LEAR

Duke Theater Studies
Sheafer Lab Theater
closed April 14

Faye Goodwin as Cordelia, in Young Jean Lees LEAR
  • Les Todd/Duke Theater Studies
  • Faye Goodwin as Cordelia, in Young Jean Lee’s LEAR

In the current PlayMakers Rep production of Cabaret, would-be American novelist Clifford Bradshaw says that 1932 Berlin is “like a bunch of kids playing in their room—getting wilder and wilder—and knowing any minute their parents are going to come home.”

Young Jean Lee’s LEAR has a similar feel to it, with one marked exception: In this case, the parents are never coming home—not after King Lear and Gloucester, the fathers of the quintet we ultimately see on stage, have both been stripped of all power and banished to the storm, presumably to their deaths in this interpretation.

In the absence of such gods, the children in this bizarre redraft have already turned quite feral. The varying mixtures of mania, malice—and panic—in their eyes suggest kids who’ve gotten permanently lost while playing hide and seek in grownup’s bodies. Their impulsivity and increasingly radical swings in mood and focus speak to characters who’ve only just discovered that their games now have no frontiers, no exit—and no end.

So far, so interesting. In Young’s vision, the refinements of a ruling class have gradually crossed over into opulence and psychosis, if not mutation. Those dynamics are fully realized in a trio of performances director Jody McAuliffe has crafted with actors Jazmine Noble as Goneril, Madeleine Roberts as Regan, and particularly Faye Goodwin as Cordelia. In Sonya Drum’s costumes and the equally skillful (but uncredited) wigs and makeup, the daughters’ almost—but not quite—flawless skin and hair recalls the exquisite porcelain horrors of painter Ray Caesar, and more than hints at the madness and corruption underneath.

Madeleine Roberts as Regan, in Young Jean Lees LEAR
  • Les Todd/Duke Theater Studies
  • Madeleine Roberts as Regan, in Young Jean Lee’s LEAR

But after a promising beginning, we keep waiting as scene after scene becomes bogged down or sidetracked in vapid small talk, unvarnished telegraphy (as in Edmund’s early line, “I suck!”) or verbal filigree. Roberts’ emotional velocity compels for a while, and we’re taken with the degree to which Goodwin and McAuliffe create an immaculate Cordelia who fully lives up to Young’s scripted stage direction: “There is something inexplicably terrifying about her.” The witty social criticism of developments like Buddhism in pop culture divert us for a time as well.

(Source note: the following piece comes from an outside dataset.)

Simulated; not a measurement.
{"material": "amorphous Ga₂₀S₄₄Se₃₆", "nominal_atomic_percent": {"Ga": 20.0, "S": 44.0, "Se": 36.0}, "how_its_cells_were_made": "A learned potential (a NEP) cooled 6 melts of about 100 atoms (starting temperature 1200 K) at 0.7 K/ps, under 0.3 GPa, and another, PET-MAD, annealed them. VASP, in r²SCAN+rVV10 without spin, then relaxed each glass's atoms and volume at 0 K. The melts were cooled under a load, which was chosen to bring six trial glasses near their measured densities. So fast a quench leaves more disorder than a real glass has, and the composition may really crystallise or unmix.", "cell": "Number 2 of 6. One cell's values scatter about the glass's.", "atoms_in_the_cell": {"Ga": 20, "S": 44, "Se": 36}, "structure": {"method": "A learned potential's quench, last relaxed in r²SCAN+rVV10 by our DFT code.", "cubic_cell_side_angstrom": 13.887, "positions_angstrom": {"Ga": [[6.29, 6.67, 6.67], [5.07, 3.01, 5.54], [10.47, 10.31, 11.3], [10.67, 9.94, 7.05], [11.62, 7.79, 4.06], [8.19, 9.28, 4.4], [3.46, 0.15, 3.94], [2.07, 11.55, 8.99], [3.87, 0.22, 7.2], [7.41, 0.39, 7.32], [8.28, 3.43, 2.97], [9.69, 8.99, 1.34], [8.34, 3.77, 6.85], [0.47, 0.16, 6.43], [6.92, 6.73, 2.8], [13.32, 1.21, 3.64], [0.09, 10.4, 6.69], [9.39, 6.96, 12.17], [8.92, 11.98, 9.04], [2.27, 1.06, 9.71]], "S": [[10.44, 9.66, 4.71], [13.05, 0.76, 11.6], [2.85, 9.85, 3.54], [13.74, 10.45, 4.46], [8.75, 9.73, 9.71], [13.24, 9.56, 0.69], [9.3, 9.1, 12.94], [3.71, 13.11, 9.27], [2.21, 10.37, 10.95], [4.22, 12.7, 5.58], [8.1, 1.27, 2.2], [5.42, 8.57, 7.52], [4.64, 6.88, 2.97], [5.73, 2.3, 13.37], [2.0, 1.6, 7.45], [12.68, 10.12, 11.14], [10.4, 12.14, 7.4], [0.92, 13.74, 11.06], [3.61, 2.66, 10.62], [12.58, 9.11, 7.84], [2.69, 2.21, 0.67], [9.65, 12.31, 0.42], [12.82, 2.86, 8.93], [0.14, 12.36, 7.96], [7.58, 12.21, 0.36], [4.36, 6.36, 10.16], [2.85, 7.0, 11.3], [7.14, 3.74, 4.92], [10.22, 11.16, 1.99], [6.86, 12.71, 8.79], [3.28, 11.62, 12.17], [9.15, 8.57, 8.07], [3.58, 2.39, 4.06], [7.28, 6.17, 12.21], [10.36, 6.5, 10.09], [7.53, 8.95, 2.19], [2.33, 9.95, 7.27], [7.8, 7.06, 4.96], [7.48, 4.98, 1.57], [5.54, 1.77, 7.42], [7.63, 4.34, 11.34], [12.37, 0.49, 1.68], [4.13, 13.36, 1.83], [11.27, 6.41, 6.06]], "Se": [[5.72, 8.1, 9.65], [2.26, 7.77, 7.92], [9.25, 1.79, 7.73], [4.23, 5.13, 6.54], [11.8, 1.0, 9.85], [10.93, 5.43, 13.3], [10.64, 6.95, 2.08], [2.3, 13.85, 0.75], [1.42, 3.03, 13.11], [0.57, 3.29, 2.86], [7.28, 5.27, 8.29], [13.26, 6.14, 7.16], [1.09, 7.4, 9.83], [1.11, 13.4, 4.15], [7.08, 10.95, 5.69], [13.25, 4.17, 10.6], [0.7, 4.54, 6.14], [13.35, 3.83, 0.95], [7.84, 2.7, 12.81], [10.67, 4.21, 5.88], [5.25, 10.66, 12.51], [13.02, 11.15, 13.08], [1.37, 8.67, 0.45], [11.46, 2.28, 0.89], [0.03, 8.25, 4.17], [4.71, 8.81, 4.05], [8.22, 12.98, 5.22], [2.49, 5.63, 4.98], [12.33, 1.17, 5.79], [4.83, 1.16, 11.74], [10.88, 4.58, 11.06], [7.02, 12.26, 12.08], [2.81, 10.28, 1.36], [10.65, 3.61, 3.6], [6.76, 0.23, 3.57], [9.78, 12.64, 11.24]]}}, "density": {"method": "The volume that VASP's r²SCAN+rVV10 gave after the learned potential's quench.", "known_error": "It was about 4% under the measured density in 32 chalcogenide glasses and films.", "g_per_cm3": 3.5}, "thermal_conductivity": {"method": "Calculated by the harmonic theory of Allen and Feldman, in r²SCAN+rVV10 without spin, by our plane-wave PAW DFT code. That relaxed the cell's atoms again at its volume, to 0.003 eV/Å, and found its force constants by perturbation theory, at 420 eV and Γ. They were interpolated to 4×4×4 wavevectors. The long-ranged forces of the Born charges are left out in this cell, where the filled and empty levels at that k-point, which may be a defect's, lie within 0.5 eV, and the levels there are smeared by 0.05 eV. A mode's diffusivity sums its couplings to the others by the heat flux, and we gave that sum's delta function a Gaussian's standard deviation of 0.52 meV, which is four spacings of the lower half of the modes. The modes have Bose–Einstein statistics, and the structure is frozen at every temperature. Anharmonicity, the long free paths of sound waves, any electrons' heat and a film's interfaces are left out.", "known_error": "It usually reads low, and it failed its check on changes. For about 35 chalcogenide glasses and films at room temperature, it gave a median of about 0.75 of the measured value, and 0.6 to 1.15 for eight in ten. Most bulk selenides read about 0.7, as did Ge₂Sb₂Te₅, the best-measured film, while one laboratory's films and two Te-rich glasses mostly read high. It followed the changes among bulk Ge–Ga–Se glasses, but among like tellurides it did worse than assuming none. Other temperatures are unchecked, and many such glasses soften or crystallise below 600 K.", "at_300_k_w_per_m_k": 0.172, "along_x_y_and_z_at_300_k_w_per_m_k": [0.192, 0.161, 0.163], "by_temperature_w_per_m_k": {"100 K": 0.151, "150 K": 0.163, "200 K": 0.168, "250 K": 0.171, "300 K": 0.172, "400 K": 0.174, "500 K": 0.175, "600 K": 0.175}}, "run_times": ["r²SCAN+rVV10 relaxation, perturbation theory and Allen–Feldman sums in our DFT code (100 atoms): 2,524 s on 16 vCPUs (AMD EPYC)."]}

But, like any performance choice relied upon too heavily, LEAR’s gothic, psychosexual surrealism, which might have been lifted whole out of a Max Ernst collage novel, finally descends into the unconvincing, if not the ridiculous. In one joyless scene, for example, we encounter this meaningless jabber: “You will find something far greater than all your parts…a knock-kneed badger! With antlers on!”

With revelations of that caliber, it’s unsurprising that, mere moments later, when our audience was invited to find something better to do with our brief lives, a patron actually took the scripted permission to leave the theater.

Ultimately, it’s significant that two of the most compelling scenes in Young’s script actually were lifted, verbatim, from other sources: a 1983 episode of Sesame Street dealing with the death of Mr. Hooper (which has seen renewed circulation on YouTube in the days since the Boston Marathon bombing), and an almost identically named script, by a frequently disputed author from the 16th century.

Jazmine Noble as Goneril, in Young Jean Lees LEAR
  • Les Todd/Duke Theater Studies
  • Jazmine Noble as Goneril, in Young Jean Lee’s LEAR

A notable exception occurs in the final sequence. Actor Max Tabet’s monologue about a man being tormented by his father’s slow death is followed by strobe-lit depictions of silent home movies. It’s every bit the emotional body blow that McAuliffe describes in her program notes.

Before that, though, Young’s script dwells overlong on the self-obsession and hollowness of its characters. Its post-postmodern pretensions too often clog the lines of communication.

It’s tempting to call LEAR a gleeful abomination. It clearly aspires to that. But ultimately, this work feels more like an ill-advised indulgence, or psychoanalysis placed on stage: an overinflated seventy-five minutes of survivor guilt that stays too clever and grandiose too long to truly move us.